Muammar Gaddafi’s 42-year rule was an inscrutable game of playing tribes and regions against one another. That legacy of suspicion now threatens the country’s crucial oil industry and the security of a region where militants are on the rise and neighbouring Tunisia and Egypt are also precariously emerging from decades of autocratic rule.

It seems as if every other man in Libya can show off a bullet scar or a bump of shrapnel beneath the skin, the price of overthrowing a dictator. But the post-revolution has brought allegations of billions of dollars in financial mismanagement and a disturbing security vacuum that has overwhelmed a fledgling national army, which has been forced to integrate with tribal militias — which often have conflicting agendas — to keep order across lawless coasts and deserts.

These crisscrossing interests have ignited clashes between tribes and revenge against Gaddafi supporters. A Human Rights Watch report released in February said that “several thousand” detainees were being held illegally by private militias.

Those armed groups include Ansar Al Sharia, blamed for the attack in September that killed US Ambassador J Christopher Stevens and three other Americans but now policing the city where he died, Benghazi.

The government is paying millions of dollars a month to militias in attempts to appease them. A deadly battle between militias from Zintan and Zuwara last month at an energy complex temporarily suspended oil production and natural gas exports to Italy.

The fight was predictable in its irony: It erupted when Zuwara tribesmen challenged Zintan fighters for the contract to protect the plant.

“We need better security. The militias are still stronger than the army,” said Mohamed Alagile, a soldier who moonlights selling fabric and sequins for wedding dresses in the capital, Tripoli. “We in the army are new volunteers, but the militias have better weapons and more experience from fighting in the revolution.”

Adjusting to a new era has also tested a political culture not accustomed to transparency. Libyans have followed allegations of financial waste by a top official who claimed that the preceding transitional government spent about $3bn last year on furniture, stationery and other supplies.

The charges were denied, but the larger question for many was how to build a credible government after decades of a despot’s rule.

“We are not used to politics, and now the people want more than the national congress can offer,” said Khalifia Shebani, an oil worker and former rebel from Zintan. “It’s difficult to start a new democracy. Tunisia and Egypt went through revolutions too, but they had existing parliaments and militaries. We’re starting from scratch.”

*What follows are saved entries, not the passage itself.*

Simulation summary

Compound	Space group	Functional	Remark	Result
Cs₆OPo₂	P3̄m1, No. 164	AM05	-	mean electronic relative permittivity 4.812; long-wavelength refractive index (mean over directions) 2.194
RbGaF₃	P1̄, No. 2	r²SCAN	-	mean electronic relative permittivity 2.147; long-wavelength refractive index (mean over directions) 1.465
Li₂CdSnTeSe₃	Cm, No. 8	GGA-PBEsol	doubtful	mean electronic relative permittivity 7.098; long-wavelength refractive index (mean over directions) 2.664
ordered ZnGa₁.₅Al₀.₅O₄	R3̄m, No. 166	r2SCAN+D4	-	mean electronic relative permittivity 3.689; long-wavelength refractive index (mean over directions) 1.921; birefringence (extraordinary less ordinary index) -0.021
As1 In2 Sb1 (P-4m2) was studied in DFT-r2SCAN (remark: doubtful: it includes the strain energy of another functional's geometry), where its energy relative to the composition-weighted average of InAs and InSb in their F-43m forms equals 24.81 meV per atom.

Calculated properties

crystal	theory	log base 10 of the area-specific contact resistance in Ω cm²
amorphous Ti0.50(Si,Ge)0.50 contact to Si0.5Ge0.5 with Ge replaced by Ga at film site 3 (neighbouring atoms 4 Ti, 2 Ge and 1 Si, sample 4)	a tunnelling model on HSE06 (our DFT code, unrelaxed)	-8.85
P-on-Si defect in atomic layer 4 (site 1, next to 4 Si atoms) of the Si/amorphous Ti0.50Si0.50 junction, sample 11	a tunnelling model on r²SCAN (VASP, relaxed)	-9.45
Al_Si at the a-Ti0.50Si0.50/Si contact (sample 10, plane 1, site 2, neighbours: 2 Ti, 2 Si)	a tunnelling model on r²SCAN (VASP, relaxed)	-8.81
In-on-Si defect in atomic layer 2 (site 1, next to 4 Si atoms) of the Si/amorphous Ti0.50Si0.50 junction, sample 4	a tunnelling model on r²SCAN (VASP, relaxed, spin orbit: False)	-8.83
As-on-Si defect in atomic layer 3 (site 4, next to 4 Si atoms) of the Si/amorphous Ti0.50Si0.50 junction, sample 17	a tunnelling model on HSE06 with spin–orbit coupling	-9.22
P for Si in the film (site 6, with 4 Ti, 1 Ge and 1 Si as neighbours) at a contact of amorphous Ti0.50(Si,Ge)0.50 on Si0.5Ge0.5, sample 12	a tunnelling model on r²SCAN (our DFT code, unrelaxed)	-8.87
B_Si at the a-Ti0.50Si0.50/Si contact (sample 15, plane 2, site 4, neighbours: 1 Ti, 4 Si)	a tunnelling model on HSE06 with spin–orbit coupling	-9.07
substitutional Sb at Ge site 17, coordinated by 5 Ti, 1 Ge and 3 Si, on the film side of the a-Ti0.50(Si,Ge)0.50/Si0.5Ge0.5 interface (wide sample 3)	a tunnelling model on HSE06 with spin–orbit coupling	-8.78
Ga-on-Si defect in atomic layer 4 (site 4, next to 4 Si atoms) of the Si/amorphous Ti0.50Si0.50 junction, sample 14	a tunnelling model on r²SCAN (VASP, relaxed)	-9.26
S_i in the a-Ti0.50(Si,Ge)0.50 layer of a contact to Si0.5Ge0.5 (site 3, coordination 3 Ti + 1 Ge + 3 Si, sample 10)	a tunnelling model on r²SCAN (our DFT code, unrelaxed)	-9.23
## CdCl2 in P-4m2
r²SCAN+D3(BJ) results
remark: doubtful
lattice constant c: 5.062 Å
mean spacing of the layers: 5.062 Å

## InScN2 in R-3m, No. 166, neutral V_N (next to 6 In), 32-atom cell, μ_i = μ_i(pure element)
DFT-LDA results
remark: doubtful: it includes the strain energy of another functional's geometry
defect formation energy: 1.87 eV

## gallium selenide (GaSe), neutral V_Se (site 2 of 3) in a sheet, Ga-rich limit, 36-atom supercell
DFT (PBE) results
remark: doubtful: it includes the strain energy of another functional's geometry
defect formation energy: 1.24 eV

## L11 CuNi in R-3m, No. 166, Au_Cu, with 6.25% gold
DFT (PBEsol) results
lattice constant a: 2.488 Å
lattice constant c: 12.29 Å
mean distance from the doped site to its 12 nearest neighbours: 2.550 Å
change in volume per atom: 1.851 %

## Ga4InAs4P in I-4, No. 82
DFT (r2SCAN) results
remark: doubtful: it includes the strain energy of another functional's geometry
energy of formation: -0.44 eV per atom

## TiPdSi2 in Pmc21, (010) surface, 4.8 Å film
AM05 results
remark: doubtful: it includes the strain energy of another functional's geometry
surface energy: 1.51 J/m²

## Zr3HfO8 in I-42m, No. 121, neutral H_i, 24-atom cell, μ_i = μ_i(pure element)
MACE-MPA-0 (machine-learned potential) results
defect formation energy: 0.65 eV

## PdPtTe4 in P21/c, No. 14
PET-MAD-S 1.6 (machine-learned potential) results
energy of formation: -0.27 eV per atom

## AgAl3 in Pm-3m, No. 221
MACE-MPA-0 (machine-learned potential) results
volume: 16.7 Å³ per atom

## Zn6Hg4Te5SSe4 in Pm, No. 6
DFT (PBE) results
density: 6.259 g/cm³
mean distance to the nearest neighbour: 2.575 Å
lattice constant a: 7.480 Å
lattice constant b: 4.330 Å
lattice constant c: 18.04 Å
β of the conventional cell: 98.01 °

## WGeSi in I4mm, (100) surface, 4.9 Å film
DFT-LDA results
work function: 5.02 eV

## magnesium tantalate (MgTa2O6) in P42/mnm, No. 136, (001) face, thickness t = 9.2 Å
SevenNet-l3i5 (machine-learned potential) results
surface energy: 1.83 J/m²

## Nb2TaC3 in Immm, No. 71, (010) face, thickness t = 8.9 Å
DFT (r2SCAN) results
work function: 3.45 eV

## TiSi4C5 in R3m, No. 160, neutral V_Si (site 1 of 4), 40-atom supercell
rSCAN results
calculated widest gap near the Fermi level: 0.852 eV
calculated gap between filled and empty levels: 0.852 eV

## ZrHf3C4 in R-3m, No. 166, Mo_Hf (site 2 of 2), 1 out of 12
DFT (PBE) results
lattice constant a: 3.282 Å
lattice constant c: 32.16 Å
mean distance from the doped site to its 6 nearest neighbours: 2.264 Å
change in volume per atom: -1.360 %

## AlInN2 in I-42d, No. 122, (110) face, thickness t = 9.9 Å
BLYP results
electron affinity: 3.93 eV

## TaPb2ScO6 in Amm2, No. 38, In_Pb, 1 out of 6
DFT (PBE) results
substitution energy: 1.14 eV

## B2 MnNi, (110) face, thickness t = 16.3 Å
DFT (PBEsol) results
mean distance to the nearest neighbour: 2.459 Å
distance between the film's outermost nuclei: 14.35 Å
shortest distance between two atoms: 2.376 Å

## SnSi6Ge7 in R3, No. 146, C_Ge (site 3 of 3), 1 out of 21
SevenNet-0 (machine-learned potential) results
substitution energy: 1.74 eV

## manganese selenate (MnSeO4) in Cmcm, No. 63
DFT (r2SCAN) results
net moment: 0.83 μB per atom

## titanium aluminide (TiAl) in P-3m1, No. 164, (10-10) face, thickness t = 10.2 Å
WC results
density of states within about 0.2 eV of the Fermi level: 1.009 states/eV per atom

## Th2SbN2 in I4/mmm, No. 139, neutral V_Sb, (001) biaxial strain ε = -2%, 25-atom cell, relative to the pure elements
DFT (r2SCAN) results
defect formation energy: 1.25 eV

## VTaO5 in P21/m, No. 11, (010) face, thickness t = 5.6 Å
DFT (PBEsol) results
calculated smallest direct gap: 2.209 eV

## CoCuGe2 in Pmn21
DFT (PBEsol) results
remark: without LO-TO splitting
top optical phonon: 271 cm⁻¹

Simulation summary

formula & system & theory & remark & κ_lat at 300 K with boundary scattering (L = 20 nm) [W/m-K] & κ_lat at 300 K with boundary scattering (L = 100 nm) [W/m-K] & κ_lat at 300 K with boundary scattering (L = 1000 nm) [W/m-K] \\
\hline
beta-N₄Si₃ & platinum incorporated on the silicon sublattice (Pt_Si), 1E20 defects/cm3 of charge -4, Pt relaxes away from the ideal site, no phonon scattering by carriers, direction-averaged & r2SCAN + T-matrix and Boltzmann transport & this method missed its lab check on dopants that give free carriers; the defect's scattering is probably a little low; this method makes the pure crystal's conductivity far too high & 13.8 & 21.5 & 28.5 \\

[DFT (PBEsol)] 2-ML-thick Ta film grown pseudomorphically on Mo(110) (remark: the added element's arrangement is assumed): WF = 5.1 eV
[rev-vdW-DF2] tantalum disilicide (TaSi2) (P6422, #181), (11-21) face, outer planes as cut: TaSi2/Si/TaSi/Si at depths of 0.0/0.3/0.4/1.8 Å (remark: not checked against measurements): WF = 4.5 eV [experiment: TaSi2 (P6222): work function = 4.71 eV (298 K)]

Simulation summary

a mean-field microkinetic model on rev-vdW-DF2 (worse than guessing on published processes) gives an AB-type thermal ALD cycle for Mo on Mo(110) (A = Mo((CH3)3CN)2Cl2, B = O3) (doses: 10 Pa for 2 s then 100 Pa for 10 s, with 5 s purges) (remark: this model missed its lab check; the model has no sink for the precursor's carbon, so any that stays limits growth; saturation is unsure, as dense layers rebuild the surface; no growth of Mo, with solid MoO2 favoured; that may be false, as this functional puts deposition too far uphill) a net Mo growth per cycle (100 °C) of 0.00 atoms/nm², a net Mo growth per cycle (300 °C) of 0.00 atoms/nm² and a net Mo growth per cycle (400 °C) of 0.00 atoms/nm².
When KVF6 (space group Fm-3m) is calculated with r²SCAN, the crystallographic density Dx is 1.95 g/cc, the energy above the convex hull of competing phases is 29 meV/atom and the cohesive energy is 4.41 eV/atom.

We ran r²SCAN on ScMgNi2H6 (space group Amm2) and found that its calculated band-gap energy is 0.0 eV.

Experiment gives TiF2 (phase not stated) a density of 3.79 g/cm³ (powder, 298 K). We ran GGA-PBE on cubic TiF2 (titanium difluoride) (space group Fm-3m) and found that its crystallographic density Dx is 4.08 g/cc, its energy above the convex hull of competing phases is 266 meV/atom and its cohesive energy is 5.24 eV/atom.

When AlRuO4 (space group P21/c) is calculated with a test of r²SCAN+rVV10's magnetic order (no splitting calculated), the mean altermagnetic spin-splitting energy calculated with the HSE06 hybrid functional is 0.000 eV.

When tetragonal BaRh2SnAs (space group I4mm) is calculated with r²SCAN, the mean atomic volume is 23 Å^3/atom.

When ArThSn2O4 (space group P4/mmm) is calculated with r²SCAN+rVV10, the compression modulus is 28 GPa.

We ran GGA-PBE on elpasolite cesium sodium bismuth chloride and found that its compression modulus is 17 GPa.

We ran GGA-PBE on tetragonal Ni5CuTe2 (space group I4/mmm) and found that its formation energy is -0.1 eV/atom.

When rhombohedral CrMoO3 (space group R3c) is calculated with r²SCAN+U, the crystallographic density Dx is 6.00 g/cc and the energy above the convex hull of competing phases is 34 meV/atom.

When trigonal ordered Cs0.5Na2.5As (space group P3m1) is calculated with HSE, the calculated band-gap energy is 0.4 eV.

When monoclinic CdSi2S5 (space group C2) is calculated with HSEsol, the mean atomic volume is 22 Å^3/atom.

When IrSeBr (space group P21/m) is calculated with r²SCAN+D4, the formation energy is -0.3 eV/atom.

When half-Heusler ZrCoSb is calculated with r²SCAN, the formation energy is -0.8 eV/atom.

When cubic ThPd3 (space group Pm-3m) is calculated with GGA-PBE, the calculated band-gap energy is 0.0 eV.

When tetragonal Li2PbGeS4 (space group I-42m) is calculated with GGA-PBE, the net spin moment is 0.0 μB per atom.

When trigonal Li2V5F12 (space group P312) is calculated with GGA-PBE, the maximum local magnetic moment is 2.26 μB, the saturation magnetisation μ_0M_s is 0.46 T and the magnetic energy difference ΔE = E_other − EFM (lowest-energy other order) is -66 meV per magnetic atom.

When ZnMn2F6 (space group C2/m) is calculated with r²SCAN, the mean atomic volume is 13 Å^3/atom.

When hexagonal RbZnP (space group P6_3/mmc) (gap: HSE06, wavelength: 589, thickness: 500) is calculated with r²SCAN with independent particles and HSE06's gap, where absorption reaches 1 per μm, the threshold energy hν for an absorption coefficient of 1 per micron is 1.49 eV.

We ran GGA-PBE on CoReF6 (space group R-3) and found that its net spin moment is 0.0 μB per atom.

We ran GGA-PBE on MgFeCo (space group Imma) and found that its net spin moment is 1.2 μB per atom.

We ran diffusion Monte Carlo on cohesion (with LDA's fixed nodes, against r²SCAN+rVV10) on rhombohedral As2TeSe2 (space group R3m) and found that its DMC correction to the cohesive energy is -0.23 eV/atom.

We ran GGA-PBE on trigonal Mn2H (space group P-3m1) and found that its mean atomic volume is 8 Å^3/atom.

When tetragonal Nb3Ni2Os7 (space group P4/mmm) is calculated with r²SCAN, the net spin moment is 0.0 μB per atom.

When Rb3Co4F12 (space group P4/mmm) is calculated with r²SCAN, the formation energy is -2.5 eV/atom.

He shook his head and wondered — amid all the national uncertainty — if his own dream would ever be complete: “I’ve been building a house for 15 years and it’s still not finished.”

The road to Zintan snakes from the valley to a blustery mountaintop. Men huddle around shops and women hurry through bullet-pocked alleys in black abayas. Electricity is sporadic and water is delivered by trucks that growl past the photographs of young and old faces peering out from a “martyrs” memorial.

The town’s rebel militias — fighters in these northwestern hills were among the fiercest in the revolution — are joining the army or the Interior Ministry. The Korean and Turkish construction companies have yet to return, and there is little work for young men who cling to tribal allegiances.

“We have to become one people,” said Mohamed Alwakwak, the town’s council chief. “Everyone in the region still is acting in his own interests. This will stop when the central government gets stronger. It’s not a fight of weapons anymore. It’s a battle for a better economy.”

Former rebel commander Elmerhani emerged from a house not far from a slump of clay-coloured buildings that decades ago was the central market. The town expanded but the abandoned market is a symbol of the decline under Gaddafi and why, as far as Elmerhani is concerned, Seif Gaddafi must face a noose tied by Zintan men.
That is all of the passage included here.